SC orders closure of liquor shops along all highways

The apex court said that all current licenses to owners will expire from April 1 and no new licences will be ordered.

Written by Utkarsh Anand | New Delhi | Updated: December 16, 2016 2:58 am
Liqour shop at Burail village in sector 45 of Chandigarh on Tuesday, March 15 2016. Express photo by Jasbir Malhi

The Supreme Court on Thursday ordered closure of all liquor shops along national and state highways across the country and directed governments to “cease and desist” from issuing excise licenses.

Expressing concern over nearly 1.5 lakh deaths every year in road mishaps, a bench led by Chief Justice of India T S Thakur said that no new liquor vend shall come up along the highways while those already having licences will have to shut shop by April 1, 2017.

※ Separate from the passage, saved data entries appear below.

We ran r2SCAN with HSE06 band edges on Si on O's site in monoclinic ZrO2 (P21/c) (on the 4e site with 3 Zr + 1 O neighbours at a mean 2.21 Å) (remark: an unsure finite-size correction) and found that its ZPL (e⁻ capture at q = +5) is 2.82 eV, its Franck–Condon shift for electron capture at charge +5 is 1.39 eV and its photoluminescence linewidth at room temperature for recombination of a conduction-band electron with the defect in charge state +5 is 0.68 eV.
We ran r2SCAN+rVV10 with HSE06 band edges on scandium substituting for molybdenum in molybdenite (molybdenum(IV) sulfide) (P63/mmc, #194) (remark: this method missed its lab check on levels) and found that its ZPL (e⁻ capture at q = 0) is 1.30 eV, its Franck–Condon shift for electron capture at charge 0 is 0.02 eV and its photoluminescence linewidth at room temperature for recombination of a conduction-band electron with the defect in charge state 0 is 0.07 eV.
We ran r2SCAN with HSE06 band edges on sulfur substituting for oxygen in ordered Hf0.5Zr0.5O2 (Cmmm, #65) (occupying the 4j lattice site, whose first shell has 2 hafnium and 1 zirconium atoms at 2.10 Å on average) (remark: an unsure finite-size correction) and found that its ZPL (e⁻ capture at q = +6) is 3.24 eV, its Franck–Condon shift for electron capture at charge +6 is 2.74 eV, its mean phonon energy ħω for electron capture at q = +6 is 31 meV, its lower bound on the HR factor for electron capture at charge +6 is 88.5 and its classical electron capture barrier for charge state +6 is 0.02 eV.
We ran HSE06 on nickel at an interstitial site in wurtzite gallium(III) nitride (P63mc, #186) (remark: a lower state may be missing; this method missed its lab check on levels) and found that its ZPL (e⁻ capture at q = +2) is 1.94 eV, its Franck–Condon shift for electron capture at charge +2 is 0.82 eV, its mean phonon energy ħω for electron capture at q = +2 is 62 meV, its classical electron capture barrier for charge state +2 is 0.38 eV, its peak emission energy Eem for electron capture at charge +2 (if radiative) is 1.12 eV and its photoluminescence linewidth at room temperature for recombination of a conduction-band electron with the defect in charge state +2 is 0.58 eV.
When Sc on Ti's site in anatase TiO2 (I41/amd) is calculated with DD-RSH-CAM (remark: this method missed its lab check on levels), the ZPL (e⁻ capture at q = 0) is 3.11 eV, the Franck–Condon shift for electron capture at charge 0 is 1.64 eV, the mean phonon energy ħω for electron capture at q = 0 is 59 meV, the lower bound on the HR factor for electron capture at charge 0 is 27.6, the classical electron capture barrier for charge state 0 is 0.33 eV and the peak emission energy Eem for electron capture at charge 0 (if radiative) is 1.46 eV.
We ran HSE06 on antimony substituting for sulfur in wurtzite cadmium(II) sulfide (P63mc, #186) (remark: not checked against measurements) and found that its ZPL (e⁻ capture at q = 0) is 0.95 eV, its Franck–Condon shift for electron capture at charge 0 is 0.46 eV, its mean phonon energy ħω for electron capture at q = 0 is 22 meV, its lower bound on the HR factor for electron capture at charge 0 is 20.7, its classical electron capture barrier for charge state 0 is 0.13 eV and its peak emission energy Eem for electron capture at charge 0 (if radiative) is 0.49 eV.
We ran DD-RSH-CAM on titanium at an interstitial site in cubic boron arsenide (F-43m, #216) (remark: a lower state may be missing; a charge may not be stable; this method missed its lab check on levels) and found that its ZPL (e⁻ capture at q = +2) is 1.52 eV, its Franck–Condon shift for electron capture at charge +2 is 0.06 eV, its peak emission energy Eem for electron capture at charge +2 (if radiative) is 1.46 eV and its photoluminescence linewidth at room temperature for recombination of a conduction-band electron with the defect in charge state +2 is 0.13 eV.
When aluminum substituting for carbon in 3C-silicon carbide (F-43m, #216) is calculated with HSE06 (remark: not checked against measurements), the ZPL for capture of a valence-band hole (initial charge state -1) is 1.79 eV, the structural relaxation energy after a defect of charge -1 captures a hole is 0.35 eV, the average phonon energy for hole capture in charge state -1 is 80 meV, the lower-bound Huang-Rhys factor for capture of a hole by the defect with charge -1 is 4.4, the classical hole capture barrier (q = -1) is 1.45 eV and the vertical emission energy for radiative hole capture by the -1 state is 1.43 eV.
We ran DD-RSH-CAM on gallium substituting for germanium in rutile germanium oxide (remark: a lower state may be missing; this method missed its lab check on levels) and found that its ZPL (e⁻ capture at q = 0) is 3.80 eV, its Franck–Condon shift for electron capture at charge 0 is 1.56 eV, its mean phonon energy ħω for electron capture at q = 0 is 59 meV, its lower bound on the HR factor for electron capture at charge 0 is 26.3, its classical electron capture barrier for charge state 0 is 0.81 eV and its peak emission energy Eem for electron capture at charge 0 (if radiative) is 2.24 eV.
When tungsten substituting for cadmium in cadmoselite (cadmium selenide) is calculated with DD-RSH-CAM, the ZPL for capture of a valence-band hole (initial charge state +1) is 1.47 eV.
We ran HSE06 on C on Al's site in wurtzite AlN (P63mc) (remark: a charge may not be stable; this method missed its lab check on levels) and found that its ZPL for capture of a valence-band hole (initial charge state 0) is 3.95 eV, its structural relaxation energy after a defect of charge 0 captures a hole is 1.41 eV, its average phonon energy for hole capture in charge state 0 is 76 meV, its lower-bound Huang-Rhys factor for capture of a hole by the defect with charge 0 is 18.6, its classical hole capture barrier (q = 0) is 1.15 eV and its vertical emission energy for radiative hole capture by the 0 state is 2.54 eV.
When gold substituting for boron in h-boron nitride (P63/mmc, #194) is calculated with r2SCAN+rVV10 with HSE06 band edges, the ZPL for capture of a valence-band hole (initial charge state -1) is 3.02 eV, the structural relaxation energy after a defect of charge -1 captures a hole is 0.37 eV, the average phonon energy for hole capture in charge state -1 is 121 meV, the lower-bound Huang-Rhys factor for capture of a hole by the defect with charge -1 is 3.1, the classical hole capture barrier (q = -1) is 4.68 eV and the emission FWHM at room temperature for hole capture in charge state -1 is 0.51 eV.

The bench, also comprising Justices D Y Chandrachud and L Nageswara Rao, clarified that those having licences to run such shops can operate till the expiry of their licences or April 1, whichever is earlier.

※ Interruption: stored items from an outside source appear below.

We ran r2SCAN on orthorhombic Ba3Ca4Ag4 [Immm] and found that its reflectance (450 nm) is 41 %, its reflectance (550 nm) is 66 %, its reflectance (633 nm) is 70 % and its reflectance (650 nm) is 71 %.

When Mg2IrZn6 [P42/mnm] is calculated with r2SCAN, the reflectance (450 nm) is 58 %, the reflectance (550 nm) is 66 %, the reflectance (633 nm) is 71 % and the reflectance (650 nm) is 71 %.

We ran r2SCAN on orthorhombic CoRhPt2 [Cmmm] and found that its reflectance (450 nm) is 69 %, its reflectance (550 nm) is 73 %, its reflectance (633 nm) is 75 % and its reflectance (650 nm) is 75 %.

We ran r2SCAN on Y2Th [R-3m] and found that its reflectance (450 nm) is 70 %, its reflectance (550 nm) is 67 %, its reflectance (633 nm) is 62 % and its reflectance (650 nm) is 61 %.

We ran r2SCAN on tetragonal Ca4Au3Ge [I4/mmm] and found that its reflectance (450 nm) is 41 %, its reflectance (550 nm) is 69 %, its reflectance (633 nm) is 75 % and its reflectance (650 nm) is 76 %.

When tetragonal V4CrFe [P4/mmm] is calculated with r2SCAN, the reflectance (450 nm) is 54 %, the reflectance (550 nm) is 56 %, the reflectance (633 nm) is 56 % and the reflectance (650 nm) is 57 %.

We ran r2SCAN on tetragonal Zr2NiPdCu2Al2 [P-4m2] and found that its reflectance (450 nm) is 43 %, its reflectance (550 nm) is 40 %, its reflectance (633 nm) is 45 % and its reflectance (650 nm) is 48 %.

When tetragonal ScZrAg2 [P4mm] is calculated with r2SCAN, the reflectance (450 nm) is 56 %, the reflectance (550 nm) is 57 %, the reflectance (633 nm) is 56 % and the reflectance (650 nm) is 56 %.

We ran r2SCAN on Y2CuZn4Al3 [P-4m2] and found that its reflectance (450 nm) is 49 %, its reflectance (550 nm) is 50 %, its reflectance (633 nm) is 51 % and its reflectance (650 nm) is 50 %.

We ran r2SCAN on trigonal V4CAs2N [P-3m1] and found that its reflectance (450 nm) is 47 %, its reflectance (550 nm) is 54 %, its reflectance (633 nm) is 56 % and its reflectance (650 nm) is 56 %.

We ran r2SCAN on Ni4Cu [Immm] and found that its reflectance (450 nm) is 65 %, its reflectance (550 nm) is 67 %, its reflectance (633 nm) is 69 % and its reflectance (650 nm) is 69 %.

We ran r2SCAN on orthorhombic Mg3NiPt2 [Cmmm] and found that its reflectance (450 nm) is 61 %, its reflectance (550 nm) is 62 %, its reflectance (633 nm) is 63 % and its reflectance (650 nm) is 64 %.

We ran r2SCAN on tetragonal LaRhGa5 [P4/mmm] and found that its reflectance (450 nm) is 57 %, its reflectance (550 nm) is 61 %, its reflectance (633 nm) is 61 % and its reflectance (650 nm) is 61 %.

We ran r2SCAN on tetragonal V3Mn2Al [P4mm] and found that its reflectance (450 nm) is 54 %, its reflectance (550 nm) is 52 %, its reflectance (633 nm) is 52 % and its reflectance (650 nm) is 52 %.

When monoclinic Ca2ScZrBi4 [P2/m] is calculated with r2SCAN+rVV10, the reflectance (450 nm) is 35 %, the reflectance (550 nm) is 34 %, the reflectance (633 nm) is 37 % and the reflectance (650 nm) is 39 %.

When AgAu5 [P4/mmm] is calculated with r2SCAN, the reflectance (450 nm) is 40 %, the reflectance (550 nm) is 62 %, the reflectance (633 nm) is 94 % and the reflectance (650 nm) is 94 %.

We ran r2SCAN on Ti3NiAl3Si2 [P-62m] and found that its reflectance (450 nm) is 49 %, its reflectance (550 nm) is 48 %, its reflectance (633 nm) is 49 % and its reflectance (650 nm) is 48 %.

We ran r2SCAN on tetragonal La2Ni3PtP4 [P-4m2] and found that its reflectance (450 nm) is 44 %, its reflectance (550 nm) is 45 %, its reflectance (633 nm) is 50 % and its reflectance (650 nm) is 50 %.

We ran r2SCAN on tetragonal ScRu2Ga [P4/mmm] and found that its reflectance (450 nm) is 43 %, its reflectance (550 nm) is 42 %, its reflectance (633 nm) is 47 % and its reflectance (650 nm) is 49 %.

We ran r2SCAN on trigonal AgAuNb2Se4 [P-3m1] and found that its reflectance (450 nm) is 37 %, its reflectance (550 nm) is 30 %, its reflectance (633 nm) is 35 % and its reflectance (650 nm) is 36 %.

When monoclinic ordered Ag2Ga2.5Al0.5 [P2/m] is calculated with r2SCAN, the reflectance (450 nm) is 76 %, the reflectance (550 nm) is 78 %, the reflectance (633 nm) is 79 % and the reflectance (650 nm) is 79 %.

We ran r2SCAN on tetragonal RuRh2 [I4/mmm] and found that its reflectance (450 nm) is 77 %, its reflectance (550 nm) is 81 %, its reflectance (633 nm) is 80 % and its reflectance (650 nm) is 80 %.

When tetragonal LaSnTe [I4/mmm] is calculated with r2SCAN+rVV10, the reflectance (450 nm) is 40 %, the reflectance (550 nm) is 29 %, the reflectance (633 nm) is 38 % and the reflectance (650 nm) is 39 %.

When Mg14HfBi [P-6m2] is calculated with r2SCAN, the reflectance (450 nm) is 77 %, the reflectance (550 nm) is 74 %, the reflectance (633 nm) is 74 % and the reflectance (650 nm) is 74 %.

We ran r2SCAN on ScMgPt2Ga4 [Amm2] and found that its reflectance (450 nm) is 54 %, its reflectance (550 nm) is 54 %, its reflectance (633 nm) is 54 % and its reflectance (650 nm) is 54 %.

We ran r2SCAN on orthorhombic Hf2Pd3In [Cmmm] and found that its reflectance (450 nm) is 37 %, its reflectance (550 nm) is 42 %, its reflectance (633 nm) is 55 % and its reflectance (650 nm) is 56 %.

When orthorhombic Ca3Zn9In2 [Immm] is calculated with r2SCAN, the reflectance (450 nm) is 66 %, the reflectance (550 nm) is 68 %, the reflectance (633 nm) is 71 % and the reflectance (650 nm) is 71 %.

When orthorhombic MoCr [Imma] is calculated with r2SCAN, the reflectance (450 nm) is 59 %, the reflectance (550 nm) is 62 %, the reflectance (633 nm) is 65 % and the reflectance (650 nm) is 66 %.

We ran r2SCAN+rVV10 on orthorhombic Sn3S [Pmm2] and found that its reflectance (450 nm) is 59 %, its reflectance (550 nm) is 56 %, its reflectance (633 nm) is 59 % and its reflectance (650 nm) is 60 %.

When Ba3MgGa [Cmcm] is calculated with r2SCAN+rVV10, the reflectance (450 nm) is 54 %, the reflectance (550 nm) is 61 %, the reflectance (633 nm) is 55 % and the reflectance (650 nm) is 58 %.

When tetragonal CaScIr [P4/nmm] is calculated with r2SCAN, the reflectance (450 nm) is 41 %, the reflectance (550 nm) is 34 %, the reflectance (633 nm) is 58 % and the reflectance (650 nm) is 59 %.

When monoclinic Ca3In2Sn4 [C2/m] is calculated with r2SCAN, the reflectance (450 nm) is 60 %, the reflectance (550 nm) is 55 %, the reflectance (633 nm) is 54 % and the reflectance (650 nm) is 54 %.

The police and municipal authorities, the court said, will make sure that all liquor vends are closed down permanently by the deadline. It also ordered removal of signages or boards indicating their location and held that no such vend can be allowed within a 100-m range of a highway.

The bench asked the chief secretaries and police chiefs of all state governments to chalk out a plan after a deliberation with excise and municipal authorities to ensure strict compliance with its directives.

It underlined that the directives were being issued in public interest since the lives of millions were at stake and that state governments had failed to come on board for a uniform policy to ban liquor vends along highways.

Reminding the state governments of their constitutional obligation to prohibit liquor sale, the bench said revenue generation cannot be the sole ground to let these vends continue along highways at the risk of giving rise to drunken driving and consequential fatalities.

The court was dealing with a clutch of petitions on the issue. NGO Arrive Safe Society had pressed for a complete ban. It had referred to a 2015 report of the Ministry of Road Transport and Highways and said almost five lakh accidents occurred last year in India, killing 1,46,000 people.

“An analysis of road accident data 2015 reveals that around 1,374 accidents and 400 deaths take place every day on Indian roads, resulting in 57 accidents and loss of 17 lives on an average every hour. India being a signatory to the Brasilia Declaration, it is imperative that policy guidelines are framed to control road accidents. Also, the excise policies of Indian states and Union Territories should be amended to conform to the spirit of Article 47 r/w Article 21 of the Constitution of India,” the petition had said.

The court, in its order, also lent credence to a recommendation made by the Road Safety Committee, headed by its former judge K S Radhakrishnan, which had also recommended banning of all liquor vends along highways.